▶ Text excerpt:
+--
Miami Herald: Top spy planned Brothers ambush

May 8, 1999 - Miami Herald - Juan O. Tamayo

The mastermind behind Cuba's ambush of two Brothers to the Rescue airplanes was "MX, the code name for the head of Havana's Directorate of Intelligence (DI), according to the indictment returned Friday by a Miami grand jury.

His agents in Miami, known as the Wasp Network, used beepers to signal each other, contacted a Cuban diplomat in the men's room of a restaurant and filed reports on U.S. military activities in South Florida, the indictment added.

The indictment offered an intriguing glimpse into DI activities and interests in Miami in connection with "Operation Scorpion -- the ambush of four Brothers pilots shot down and killed by Cuban MiGs on Feb. 24, 1996.

It also accused a top agent of the Wasp Network of conspiracy to commit murder. The DI captain, who has used fake U.S. passports in the name of Manuel Viramontes, was identified in the indictment as Gerardo Hernandez.
+--
▶ What the task asks:
From the Miami Herald article, list the three things that, according to the indictment, the agents known as the Wasp Network did.
+--
Computed values

According to PBE, Ta2Nb3N5 (space group Amm2, no. 38) has an average volume per atom of 10.9 Å³/atom.
In experiments on unstrained PtSe2 (P-3m1), the volume is 20.18 Å³/atom (diffraction). According to LDA, 1T-PtSe2 (-2.4% [1-100] uniaxial strain) has an average volume per atom of 20.0 Å³/atom.
According to PBEsol, Mn2FeCo (space group P4/mmm, no. 123) (+1% [001] uniaxial strain) has an average volume per atom of 10.9 Å³/atom.
According to r²SCAN, NbWCr2N2 (space group P4/nmm, no. 129) ((100) plane strained biaxially by -1.5%) has an average volume per atom of 10.6 Å³/atom.
According to PET-OMat-S (machine-learned potential), Hf3CN2 (space group Immm, no. 71) has an average volume per atom of 12.0 Å³/atom.
Experimentally, CuRh2O4 (I41/amd) has a volume of 10.76 Å³/atom (295 K, diffraction). At the LDA level, CuRh2O4 (space group Fd-3m, no. 227) (remark: doubtful) shows an average volume per atom of 10.5 Å³/atom.
According to PBEsol, HfZr2Ti2N5 (space group R-3m, no. 166) (-2% [0001] uniaxial strain) has an average volume per atom of 10.6 Å³/atom.
According to revPBE, Pb2GeSi (space group R3m, no. 160) has an average volume per atom of 33.4 Å³/atom.
Measurements on Pr5Ni6In11 (Cmmm) find a volume of 21.25 Å³/atom (diffraction). According to PBE, Pr5Ni6In11 (space group Cmmm) has an average volume per atom of 21.9 Å³/atom.
As measured, VN (Fm-3m) has a volume of 8.77 Å³/atom (diffraction). At the PBE level, rock-salt VN (space group Fm-3m) shows an average volume per atom of 8.7 Å³/atom.
At the r²SCAN level, TiMoS3 (space group P21/m, no. 11) ((001) plane strained biaxially by -0.75%) shows an average volume per atom of 16.8 Å³/atom.
At the PBE level, Na2Sr6BiSbO12 (space group R-3, no. 148) shows an average volume per atom of 15.4 Å³/atom.
At the PBE+D3(BJ) level, MoSSe (space group P-3m1, no. 164) shows an average volume per atom of 18.5 Å³/atom.
According to PET-OMat-S (machine-learned potential), KLaTi2O6 (space group I-42m, no. 121) (+1% [001] uniaxial strain) has an average volume per atom of 12.2 Å³/atom.
In the lab, unstrained BaZrO3 (Pm-3m) shows a volume of 14.73 Å³/atom (diffraction). At the RPBE level, cubic perovskite BaZrO3 ((001) plane strained biaxially by -1.5%) shows an average volume per atom of 15.1 Å³/atom.
At the PBE level, MnZnTiO4 (space group Imma, no. 74) (-0.75% [001] uniaxial strain) shows an average volume per atom of 11.3 Å³/atom.
At the SevenNet-0+D3(BJ) (machine-learned potential) level, MgHg3O4 (space group Pm, no. 6) shows an average volume per atom of 16.3 Å³/atom.
In the lab, SnO2 (P42/mnm) shows a volume of 11.92 Å³/atom (diffraction). According to PBE, tetragonal rutile SnO2 has an average volume per atom of 12.6 Å³/atom.
At the SevenNet-0 (machine-learned potential) level, Fe5Pt3Ni2 (space group P4/mmm, no. 123) ((100) plane strained biaxially by -3%) shows an average volume per atom of 12.6 Å³/atom.
At the PET-OMAD-S+D3(BJ) (machine-learned potential) level, CaSn2ZnO4 (space group I4mm, no. 107) ((001) plane strained biaxially by +2%) shows an average volume per atom of 16.6 Å³/atom.
According to GFN1-xTB (tight binding), SnSiGe2 (space group P-4m2, no. 115) (-2% [100] uniaxial strain) has an average volume per atom of 25.1 Å³/atom.
In experiments on unstrained ScSb (Fm-3m), the volume is 25.14 Å³/atom (diffraction). According to revPBE, rock-salt ScSb (+2% [001] uniaxial strain) has an average volume per atom of 26.3 Å³/atom.
At the PET-MAD-S 1.6 (machine-learned potential) level, In4PAs2Sb (space group R3m, no. 160) shows an average volume per atom of 29.2 Å³/atom.
According to MACE-MPA-0 (machine-learned potential), In2AlP2Sb (space group Imm2, no. 44) has an average volume per atom of 27.3 Å³/atom.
+--
▶ Answer section:
- Used beepers to signal each other
- Contacted a Cuban diplomat in the men's room of a restaurant
- Filed reports on U.S. military activities in South Florida